Segment Start: Document extract

Camouflage: Light, Dark, Neutral and Natural

Camouflage is about “not being seen”, which is one of the most fundamental of survival strategies. If you cannot become “invisible”, you may be able to appear insignificant, uninteresting or become easily “lost in a crowd”.
Good use of monotone neutrals. In some shots the actresses blend into the terrain.
You may have spent good money on the latest designer camouflage, but it is of no use to you hanging up at home. The most likely source of threat is other human-beings, and you are most at risk when other people are around.
Miyamoto Musashi tells us in the “Book of Five Rings”:
“In all forms of strategy, it is necessary to maintain the combat stance in everyday life and to make your everyday stance your combat stance. You must research this well.”
In clothing terms, what Musashi tells us means your everyday wear should be selected with a mind to decreasing your “visibility”.
Camouflage-patterned clothing does have a place in a prepper's wardrobe. There are, however, times when using camouflage-patterned clothing may be counter-productive. In cosmopolitan cities, clothing in camouflage or camouflage-like patterns may attract little attention. In other parts of the world, its use may attract unwelcome attention, or get you wrongly identified as military, paramilitary or a poacher.
Even if restricted to unpatterned clothing, there are strategies that we can adopt that will still decrease our visibility.

Segment End: Document extract

→ Work instruction:
According to the camouflage text, what is the most likely source of threat?

Segment Start: Dataset excerpt

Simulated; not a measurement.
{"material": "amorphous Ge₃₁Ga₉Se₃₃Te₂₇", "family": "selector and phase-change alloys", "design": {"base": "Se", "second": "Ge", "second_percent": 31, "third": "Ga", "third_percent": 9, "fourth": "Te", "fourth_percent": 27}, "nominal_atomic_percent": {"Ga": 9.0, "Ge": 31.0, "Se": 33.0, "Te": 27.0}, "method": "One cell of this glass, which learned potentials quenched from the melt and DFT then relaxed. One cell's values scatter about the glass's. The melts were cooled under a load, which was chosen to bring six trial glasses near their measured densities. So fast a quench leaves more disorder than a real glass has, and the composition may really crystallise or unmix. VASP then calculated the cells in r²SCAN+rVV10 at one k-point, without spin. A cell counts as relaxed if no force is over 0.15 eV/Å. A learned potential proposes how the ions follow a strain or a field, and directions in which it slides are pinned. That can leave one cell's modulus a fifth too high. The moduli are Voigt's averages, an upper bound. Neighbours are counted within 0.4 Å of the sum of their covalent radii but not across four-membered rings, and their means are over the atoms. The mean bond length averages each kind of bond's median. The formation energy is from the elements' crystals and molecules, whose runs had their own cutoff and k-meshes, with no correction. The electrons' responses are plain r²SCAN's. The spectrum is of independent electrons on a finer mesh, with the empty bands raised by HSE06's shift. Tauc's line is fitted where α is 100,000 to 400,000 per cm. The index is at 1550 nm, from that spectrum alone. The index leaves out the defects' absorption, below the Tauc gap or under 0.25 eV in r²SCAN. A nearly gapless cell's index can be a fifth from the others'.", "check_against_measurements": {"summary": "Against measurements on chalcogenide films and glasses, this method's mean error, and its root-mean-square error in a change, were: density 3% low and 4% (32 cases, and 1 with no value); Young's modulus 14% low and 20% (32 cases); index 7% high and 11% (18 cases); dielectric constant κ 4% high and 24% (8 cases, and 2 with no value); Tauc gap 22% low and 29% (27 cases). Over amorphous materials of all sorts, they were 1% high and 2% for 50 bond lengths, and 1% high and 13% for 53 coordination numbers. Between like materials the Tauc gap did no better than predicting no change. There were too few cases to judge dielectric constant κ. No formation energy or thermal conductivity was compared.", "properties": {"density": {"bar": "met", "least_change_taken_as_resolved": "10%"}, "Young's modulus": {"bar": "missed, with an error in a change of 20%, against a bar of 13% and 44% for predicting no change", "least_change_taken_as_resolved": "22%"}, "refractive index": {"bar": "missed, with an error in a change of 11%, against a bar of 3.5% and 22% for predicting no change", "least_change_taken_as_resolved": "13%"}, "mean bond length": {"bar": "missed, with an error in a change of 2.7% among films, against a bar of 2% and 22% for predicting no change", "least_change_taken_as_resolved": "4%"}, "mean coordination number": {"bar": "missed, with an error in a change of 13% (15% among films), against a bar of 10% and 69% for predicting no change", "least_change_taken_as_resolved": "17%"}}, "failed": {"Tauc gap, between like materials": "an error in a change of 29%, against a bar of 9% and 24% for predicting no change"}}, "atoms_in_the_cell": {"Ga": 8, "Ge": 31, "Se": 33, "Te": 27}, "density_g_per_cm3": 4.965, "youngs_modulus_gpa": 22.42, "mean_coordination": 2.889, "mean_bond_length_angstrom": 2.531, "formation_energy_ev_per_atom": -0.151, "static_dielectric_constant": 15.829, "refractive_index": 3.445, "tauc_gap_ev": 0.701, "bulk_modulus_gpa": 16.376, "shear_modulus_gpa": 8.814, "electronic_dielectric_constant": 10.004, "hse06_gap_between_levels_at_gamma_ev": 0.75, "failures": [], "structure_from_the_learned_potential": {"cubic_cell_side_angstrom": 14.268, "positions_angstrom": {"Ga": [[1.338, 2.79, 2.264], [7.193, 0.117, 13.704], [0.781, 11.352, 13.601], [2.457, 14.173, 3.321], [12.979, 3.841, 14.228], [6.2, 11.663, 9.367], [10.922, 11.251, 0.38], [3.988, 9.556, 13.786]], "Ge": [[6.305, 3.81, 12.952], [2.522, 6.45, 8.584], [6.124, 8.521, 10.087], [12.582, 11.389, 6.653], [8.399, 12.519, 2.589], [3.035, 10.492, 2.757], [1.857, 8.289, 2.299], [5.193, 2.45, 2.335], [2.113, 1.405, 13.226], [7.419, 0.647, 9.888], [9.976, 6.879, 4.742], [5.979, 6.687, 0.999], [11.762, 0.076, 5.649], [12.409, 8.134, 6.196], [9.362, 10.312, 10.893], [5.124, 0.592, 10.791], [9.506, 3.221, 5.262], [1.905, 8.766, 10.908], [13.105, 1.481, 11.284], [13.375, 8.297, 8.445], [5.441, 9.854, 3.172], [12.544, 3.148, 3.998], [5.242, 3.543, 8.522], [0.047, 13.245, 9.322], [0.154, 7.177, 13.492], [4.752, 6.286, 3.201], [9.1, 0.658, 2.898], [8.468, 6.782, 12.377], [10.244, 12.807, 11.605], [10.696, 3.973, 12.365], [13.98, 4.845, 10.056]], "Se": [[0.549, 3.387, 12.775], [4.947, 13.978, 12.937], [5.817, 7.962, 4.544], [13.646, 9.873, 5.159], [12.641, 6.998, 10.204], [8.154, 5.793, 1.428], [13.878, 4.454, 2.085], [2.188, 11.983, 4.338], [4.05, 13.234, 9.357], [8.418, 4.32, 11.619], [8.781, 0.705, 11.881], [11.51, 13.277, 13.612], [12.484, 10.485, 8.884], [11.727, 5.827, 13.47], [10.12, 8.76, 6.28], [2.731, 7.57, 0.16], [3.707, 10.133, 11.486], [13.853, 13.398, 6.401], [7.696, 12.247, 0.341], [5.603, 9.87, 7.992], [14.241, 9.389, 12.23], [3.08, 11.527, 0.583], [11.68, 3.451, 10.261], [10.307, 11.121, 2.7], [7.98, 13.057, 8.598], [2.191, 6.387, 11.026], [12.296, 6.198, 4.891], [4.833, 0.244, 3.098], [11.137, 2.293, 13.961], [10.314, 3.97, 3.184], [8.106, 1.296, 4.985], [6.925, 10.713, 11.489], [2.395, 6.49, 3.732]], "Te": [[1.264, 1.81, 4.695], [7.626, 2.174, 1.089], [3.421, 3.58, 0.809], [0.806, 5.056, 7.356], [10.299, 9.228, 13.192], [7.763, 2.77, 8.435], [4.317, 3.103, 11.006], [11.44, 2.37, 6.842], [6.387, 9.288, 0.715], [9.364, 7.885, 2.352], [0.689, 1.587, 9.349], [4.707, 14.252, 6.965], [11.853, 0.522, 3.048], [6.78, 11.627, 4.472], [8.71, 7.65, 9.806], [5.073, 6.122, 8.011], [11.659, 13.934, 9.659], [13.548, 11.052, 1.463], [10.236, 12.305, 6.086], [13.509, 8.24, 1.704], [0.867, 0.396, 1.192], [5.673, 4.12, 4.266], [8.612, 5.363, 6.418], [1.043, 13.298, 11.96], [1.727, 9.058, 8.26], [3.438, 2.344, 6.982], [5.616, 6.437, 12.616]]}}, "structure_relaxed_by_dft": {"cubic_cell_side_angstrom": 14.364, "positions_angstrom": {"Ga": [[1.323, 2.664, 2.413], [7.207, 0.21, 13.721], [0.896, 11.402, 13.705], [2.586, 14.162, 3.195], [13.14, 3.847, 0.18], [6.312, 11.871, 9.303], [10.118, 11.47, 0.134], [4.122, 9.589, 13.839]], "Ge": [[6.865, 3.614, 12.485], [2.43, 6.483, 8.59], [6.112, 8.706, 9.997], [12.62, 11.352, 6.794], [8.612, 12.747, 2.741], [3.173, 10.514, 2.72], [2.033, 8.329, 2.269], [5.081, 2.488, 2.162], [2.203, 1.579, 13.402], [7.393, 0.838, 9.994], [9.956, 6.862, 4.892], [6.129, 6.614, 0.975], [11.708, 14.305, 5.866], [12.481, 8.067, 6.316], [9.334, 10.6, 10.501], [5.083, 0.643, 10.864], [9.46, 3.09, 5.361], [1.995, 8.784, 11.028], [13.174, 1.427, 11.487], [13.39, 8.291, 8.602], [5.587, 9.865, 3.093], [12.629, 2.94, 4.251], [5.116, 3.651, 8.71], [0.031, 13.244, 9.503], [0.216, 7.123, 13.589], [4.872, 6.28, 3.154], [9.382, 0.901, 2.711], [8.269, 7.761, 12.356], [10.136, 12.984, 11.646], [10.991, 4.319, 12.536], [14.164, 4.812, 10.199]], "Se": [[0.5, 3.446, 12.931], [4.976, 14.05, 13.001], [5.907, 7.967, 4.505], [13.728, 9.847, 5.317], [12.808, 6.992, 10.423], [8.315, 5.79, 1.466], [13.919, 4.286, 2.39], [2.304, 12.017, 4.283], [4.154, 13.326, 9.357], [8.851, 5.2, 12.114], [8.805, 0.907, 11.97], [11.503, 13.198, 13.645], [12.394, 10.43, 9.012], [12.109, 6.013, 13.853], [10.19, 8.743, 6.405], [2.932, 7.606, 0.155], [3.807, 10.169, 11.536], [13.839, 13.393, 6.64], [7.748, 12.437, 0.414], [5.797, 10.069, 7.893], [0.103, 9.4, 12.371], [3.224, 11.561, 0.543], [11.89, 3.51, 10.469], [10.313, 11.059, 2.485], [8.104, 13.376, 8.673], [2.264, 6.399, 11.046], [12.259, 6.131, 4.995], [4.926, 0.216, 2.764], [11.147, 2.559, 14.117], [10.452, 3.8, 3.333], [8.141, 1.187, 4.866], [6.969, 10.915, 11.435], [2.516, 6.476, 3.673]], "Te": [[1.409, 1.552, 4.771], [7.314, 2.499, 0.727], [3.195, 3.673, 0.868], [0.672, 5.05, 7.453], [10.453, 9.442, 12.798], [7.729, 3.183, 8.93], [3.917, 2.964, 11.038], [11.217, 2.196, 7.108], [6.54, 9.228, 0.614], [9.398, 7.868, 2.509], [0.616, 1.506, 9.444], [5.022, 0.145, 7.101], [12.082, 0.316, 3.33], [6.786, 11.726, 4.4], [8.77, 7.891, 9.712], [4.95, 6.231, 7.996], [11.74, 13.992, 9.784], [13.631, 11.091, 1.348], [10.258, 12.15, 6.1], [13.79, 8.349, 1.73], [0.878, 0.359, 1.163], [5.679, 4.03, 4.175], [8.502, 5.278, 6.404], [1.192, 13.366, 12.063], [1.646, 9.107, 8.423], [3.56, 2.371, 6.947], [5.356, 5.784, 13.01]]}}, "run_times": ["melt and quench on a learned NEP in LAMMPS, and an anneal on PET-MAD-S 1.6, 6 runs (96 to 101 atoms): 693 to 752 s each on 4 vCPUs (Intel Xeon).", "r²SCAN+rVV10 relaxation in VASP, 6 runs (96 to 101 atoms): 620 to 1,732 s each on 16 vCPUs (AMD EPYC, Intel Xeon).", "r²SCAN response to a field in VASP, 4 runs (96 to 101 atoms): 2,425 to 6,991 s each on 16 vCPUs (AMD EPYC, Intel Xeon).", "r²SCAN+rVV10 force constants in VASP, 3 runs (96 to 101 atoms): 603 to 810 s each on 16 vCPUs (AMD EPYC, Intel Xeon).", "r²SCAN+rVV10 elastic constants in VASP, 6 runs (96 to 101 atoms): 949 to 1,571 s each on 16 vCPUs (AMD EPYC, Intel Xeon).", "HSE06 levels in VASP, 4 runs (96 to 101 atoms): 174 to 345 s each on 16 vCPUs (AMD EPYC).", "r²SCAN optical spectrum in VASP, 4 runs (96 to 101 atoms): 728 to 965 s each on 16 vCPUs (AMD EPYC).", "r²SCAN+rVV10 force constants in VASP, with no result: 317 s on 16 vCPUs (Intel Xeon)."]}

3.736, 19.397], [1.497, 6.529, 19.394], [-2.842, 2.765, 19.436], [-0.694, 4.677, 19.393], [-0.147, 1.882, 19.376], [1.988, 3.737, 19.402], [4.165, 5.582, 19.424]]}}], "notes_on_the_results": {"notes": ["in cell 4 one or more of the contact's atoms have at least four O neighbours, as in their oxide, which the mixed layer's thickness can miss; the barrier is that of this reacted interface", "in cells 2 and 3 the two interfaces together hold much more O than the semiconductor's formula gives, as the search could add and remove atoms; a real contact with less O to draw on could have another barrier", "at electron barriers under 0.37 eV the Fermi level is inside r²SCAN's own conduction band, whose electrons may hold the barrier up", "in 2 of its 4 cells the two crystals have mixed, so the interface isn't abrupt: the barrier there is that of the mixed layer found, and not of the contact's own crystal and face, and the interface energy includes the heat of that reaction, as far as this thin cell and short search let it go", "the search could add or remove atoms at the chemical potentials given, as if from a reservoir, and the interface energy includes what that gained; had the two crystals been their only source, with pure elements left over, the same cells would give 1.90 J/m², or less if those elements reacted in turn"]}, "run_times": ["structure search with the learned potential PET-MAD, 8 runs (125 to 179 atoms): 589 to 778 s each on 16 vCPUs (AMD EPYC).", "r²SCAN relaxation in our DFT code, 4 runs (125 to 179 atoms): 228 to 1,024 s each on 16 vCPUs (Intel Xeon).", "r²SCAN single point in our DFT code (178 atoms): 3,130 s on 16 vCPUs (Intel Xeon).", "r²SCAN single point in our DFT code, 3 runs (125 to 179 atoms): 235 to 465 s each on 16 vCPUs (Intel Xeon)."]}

Segment End: Dataset excerpt

→ Result of the task:
Other human beings.